@balaton
Quote:
I've sent a patch which improves dcbz a bit but it only removes a small overhead that was an easy fix but most of the problem still remains.
DCBZ should only be used in the G2 and G3 parts of AmigaOS as replacement for DCBA. 60x CPUs don't support DCBA and on 750 CPUs it's an "optional instruction" according to 
https://www.nxp.com/docs/en/reference-manual/MPC750UM.pdfBut IIRC at least one of 750FX or 750GX supports DCBA.
DCBA has the advantage that it's a no-op on cache-inhibited, write-through and unmapped memory while DCBZ causes an exception in those cases.
DCBZ is emulated in the kernel exception handler, for example in case someone uses it on cache-inhibited VRAM, but of course that's extremely slow.
G4 CPUs support DCBA, and 405 based CPUs according to the PPC405 Core User's Manual as well.
On G4 CPUs neither DCBA nor DCBZ should be used but the better vector data stream prefetch instructions instead.

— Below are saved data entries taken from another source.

Relaxed surfaces of CoNi3Te8 (Pmma)

Miller indices refer to the conventional cell with roughly a = 7.5 Å, b = 7.5 Å, c = 10.6 Å. A slab's termination, or an adsorbate's site, needn't be the most stable one. Unless it was free, the lattice is the bulk crystal's, which may come from another functional.

A (011) slab with Cl added as an adsorbate (1 Cl, 4 Co, 12 Ni and 32 Te atoms), relaxed in r2SCAN with the first 33 atoms held:
49
Lattice="7.4752 0 0 0 13.0405 0 0 0 26.5868" pbc="T T F"
Te 1.869 1.791 7.35
Te 0.091 4.355 7.478
Te 3.647 4.355 7.478
Te 5.606 7.527 7.563
Te 1.869 7.734 7.588
Te 0.168 11.068 7.551
Te 3.569 11.068 7.551
Te 5.606 1.271 7.687
Ni 5.606 9.902 7.81
Ni 1.869 5.528 8.923
Ni 0.007 2.352 9.038
Ni 3.73 2.352 9.038
Co 0.022 8.785 8.964
Co 3.715 8.785 8.964
Ni 5.606 12.13 8.998
Te 5.606 9.897 10.321
Te 3.827 0.231 10.436
Te 7.385 0.231 10.436
Te 1.869 3.424 10.444
Te 0.163 6.737 10.391
Te 3.574 6.737 10.391
Te 1.869 9.655 10.45
Te 5.606 3.217 10.534
Ni 5.606 1.173 12.038
Ni 1.869 7.657 12.049
Te 5.606 5.406 13.643
Te 1.869 5.612 13.553
Te 5.606 12.215 13.637
Te 3.901 2.093 13.696
Te 7.312 2.093 13.696
Te 0.09 8.599 13.651
Te 3.648 8.599 13.651
Te 1.869 11.974 13.765
Ni 3.736 6.497 15.03
Co 3.728 0.046 15.144
Ni 7.468 6.452 15.069
Ni 1.944 9.743 15.055
Co 7.411 0.047 15.163
Ni 5.617 3.312 15.15
Ni 1.797 11.934 16.253
Te 1.864 7.575 16.39
Te 5.565 1.142 16.496
Te 0.058 4.358 16.537
Te 3.826 10.786 16.55
Te 7.203 10.85 16.541
Te 1.848 1.267 16.566
Te 3.965 4.57 16.667
Te 5.599 7.022 16.744
Cl 6.593 11.495 18.841

A (011) slab with Cl added as an adsorbate (1 Cl, 4 Co, 12 Ni and 32 Te atoms), relaxed in r2SCAN with the first 33 atoms held:
49
Lattice="7.4752 0 0 0 13.0405 0 0 0 26.5868" pbc="T T F"
Te 1.869 1.791 7.35
Te 0.091 4.355 7.478
Te 3.647 4.355 7.478
Te 5.606 7.527 7.563
Te 1.869 7.734 7.588
Te 0.168 11.068 7.551
Te 3.569 11.068 7.551
Te 5.606 1.271 7.687
Ni 5.606 9.902 7.81
Ni 1.869 5.528 8.923
Ni 0.007 2.352 9.038
Ni 3.73 2.352 9.038
Co 0.022 8.785 8.964
Co 3.715 8.785 8.964
Ni 5.606 12.13 8.998
Te 5.606 9.897 10.321
Te 3.827 0.231 10.436
Te 7.385 0.231 10.436
Te 1.869 3.424 10.444
Te 0.163 6.737 10.391
Te 3.574 6.737 10.391
Te 1.869 9.655 10.45
Te 5.606 3.217 10.534
Ni 5.606 1.173 12.038
Ni 1.869 7.657 12.049
Te 5.606 5.406 13.643
Te 1.869 5.612 13.553
Te 5.606 12.215 13.637
Te 3.901 2.093 13.696
Te 7.312 2.093 13.696
Te 0.09 8.599 13.651
Te 3.648 8.599 13.651
Te 1.869 11.974 13.765
Ni 7.465 6.463 14.974
Co 3.742 0.047 15.12
Co 7.454 0.047 15.132
Ni 3.741 6.48 15.069
Ni 1.875 9.745 15.095
Ni 5.6 3.293 15.158
Ni 1.866 11.97 16.274
Te 1.808 7.553 16.384
Te 5.599 1.088 16.501
Te 1.882 1.302 16.501
Te 7.406 4.497 16.548
Te 3.918 10.85 16.498
Te 3.83 4.474 16.613
Te 7.319 10.8 16.559
Te 5.602 6.895 16.927
Cl 3.871 8.246 18.582

A (011) slab (4 Co, 12 Ni and 32 Te atoms), relaxed in r2SCAN with the first 33 atoms held:
48
Lattice="7.4752 0 0 0 13.0405 0 0 0 26.5868" pbc="T T F"
Te 1.869 1.791 7.35
Te 0.091 4.355 7.478
Te 3.647 4.355 7.478
Te 5.606 7.527 7.563
Te 1.869 7.734 7.588
Te 0.168 11.068 7.551
Te 3.569 11.068 7.551
Te 5.606 1.271 7.687
Ni 5.606 9.902 7.81
Ni 1.869 5.528 8.923
Ni 0.007 2.352 9.038
Ni 3.73 2.352 9.038
Co 0.022 8.785 8.964
Co 3.715 8.785 8.964
Ni 5.606 12.13 8.998
Te 5.606 9.897 10.321
Te 3.827 0.231 10.436
Te 7.385 0.231 10.436
Te 1.869 3.424 10.444
Te 0.163 6.737 10.391
Te 3.574 6.737 10.391
Te 1.869 9.655 10.45
Te 5.606 3.217 10.534
Ni 5.606 1.173 12.038
Ni 1.869 7.657 12.049
Te 5.606 5.406 13.643
Te 1.869 5.612 13.553
Te 5.606 12.215 13.637
Te 3.901 2.093 13.696
Te 7.312 2.093 13.696
Te 0.09 8.599 13.651
Te 3.648 8.599 13.651
Te 1.869 11.974 13.765
Ni 3.74 6.492 15.031
Co 3.752 0.05 15.128
Co 7.452 0.046 15.13
Ni 7.468 6.457 15.067
Ni 1.868 9.738 15.097
Ni 5.624 3.301 15.161
Ni 1.872 11.963 16.28
Te 1.871 7.555 16.4
Te 5.598 1.098 16.503
Te 1.851 1.293 16.535
Te 0.062 4.355 16.525
Te 3.911 10.81 16.547
Te 7.315 10.8 16.555
Te 3.985 4.571 16.677
Te 5.594 7.059 16.726

A (011) slab (4 Co, 12 Ni and 32 Te atoms), relaxed in HSE06+D4 with the first 33 atoms held:
48
Lattice="7.4752 0 0 0 13.0405 0 0 0 26.5868" pbc="T T F"
Te 1.869 1.791 7.35
Te 0.091 4.355 7.478
Te 3.647 4.355 7.478
Te 5.606 7.527 7.563
Te 1.869 7.734 7.588
Te 0.168 11.068 7.551
Te 3.569 11.068 7.551
Te 5.606 1.271 7.687
Ni 5.606 9.902 7.81
Ni 1.869 5.528 8.923
Ni 0.007 2.352 9.038
Ni 3.73 2.352 9.038
Co 0.022 8.785 8.964
Co 3.715 8.785 8.964
Ni 5.606 12.13 8.998
Te 5.606 9.897 10.321
Te 3.827 0.231 10.436
Te 7.385 0.231 10.436
Te 1.869 3.424 10.444
Te 0.163 6.737 10.391
Te 3.574 6.737 10.391
Te 1.869 9.655 10.45
Te 5.606 3.217 10.534
Ni 5.606 1.173 12.038
Ni 1.869 7.657 12.049
Te 5.606 5.406 13.643
Te 1.869 5.612 13.553
Te 5.606 12.215 13.637
Te 3.901 2.093 13.696
Te 7.312 2.093 13.696
Te 0.09 8.599 13.651
Te 3.648 8.599 13.651
Te 1.869 11.974 13.765
Ni 3.74 6.468 15.01
Ni 7.473 6.468 15.01
Ni 1.869 9.735 15.032
Co 3.767 0.043 15.08
Co 7.446 0.043 15.08
Ni 5.606 3.29 15.114
Te 1.869 7.55 16.328
Ni 1.869 11.954 16.297
Te 5.606 1.099 16.442
Te 3.909 10.786 16.398
Te 7.304 10.786 16.398
Te 1.869 1.294 16.463
Te 3.8 4.437 16.512
Te 7.413 4.437 16.512
Te 5.606 6.914 16.691

A (011) slab with Cl added as an adsorbate (1 Cl, 4 Co, 12 Ni and 32 Te atoms), relaxed in HSE06+D4 with the first 33 atoms held:
49
Lattice="7.4752 0 0 0 13.0405 0 0 0 26.5868" pbc="T T F"
Te 1.869 1.791 7.35
Te 0.091 4.355 7.478
Te 3.647 4.355 7.478
Te 5.606 7.527 7.563
Te 1.869 7.734 7.588
Te 0.168 11.068 7.551
Te 3.569 11.068 7.551
Te 5.606 1.271 7.687
Ni 5.606 9.902 7.81
Ni 1.869 5.528 8.923
Ni 0.007 2.352 9.038
Ni 3.73 2.352 9.038
Co 0.022 8.785 8.964
Co 3.715 8.785 8.964
Ni 5.606 12.13 8.998
Te 5.606 9.897 10.321
Te 3.827 0.231 10.436
Te 7.385 0.231 10.436
Te 1.869 3.424 10.444
Te 0.163 6.737 10.391
Te 3.574 6.737 10.391
Te 1.869 9.655 10.45
Te 5.606 3.217 10.534
Ni 5.606 1.173 12.038
Ni 1.869 7.657 12.049
Te 5.606 5.406 13.643
Te 1.869 5.612 13.553
Te 5.606 12.215 13.637
Te 3.901 2.093 13.696
Te 7.312 2.093 13.696
Te 0.09 8.599 13.651
Te 3.648 8.599 13.651
Te 1.869 11.974 13.765
Ni 0.001 6.43 15.031
Ni 3.727 6.498 14.984
Ni 1.929 9.74 15.036
Co 3.744 0.043 15.078
Co 7.422 0.057 15.128
Ni 5.63 3.292 15.101
Te 0.204 4.215 16.316
Te 1.857 7.563 16.315
Te 7.164 10.804 16.291
Ni 1.757 11.923 16.287
Te 5.557 1.132 16.455
Te 1.853 1.255 16.49
Te 3.798 10.809 16.49
Te 4.076 4.615 16.639
Te 5.588 7.017 16.664
Cl 6.75 11.196 18.646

Or simply nothing (slower than using the prefetch instructions, but faster than using DCBA or DCBZ) as 2 consecutive, cache-line aligned 128 bit vector stores don't read the cache-line fist but just store the 32 bytes.
Allocating a cache-line to skip the read/modify/write cache-line cycle is only required for smaller stores, for example 4 64 bit double or 8 32 bit integer stores in the main loop of a memcpy().
My newlib.library memcpy() implementations, on which at least some of the optimized memory copy functions in AmigaOS were based on, definitely used DCBA on CPUs supporting it and DCBZ as replacement only on the CPUs not supporting it, for example the 60x CPUs in classic Amigas.
A possible reason to use DCBZ instead of DCBA or the vector stream prefetch instructions is to have common code for all CPUs, instead of different code for each of the supported CPUs as it's the case in the AmigaOS kernel and used to be in newlib.library.
That may be the reason Hans is using it in his VRAM copy functions.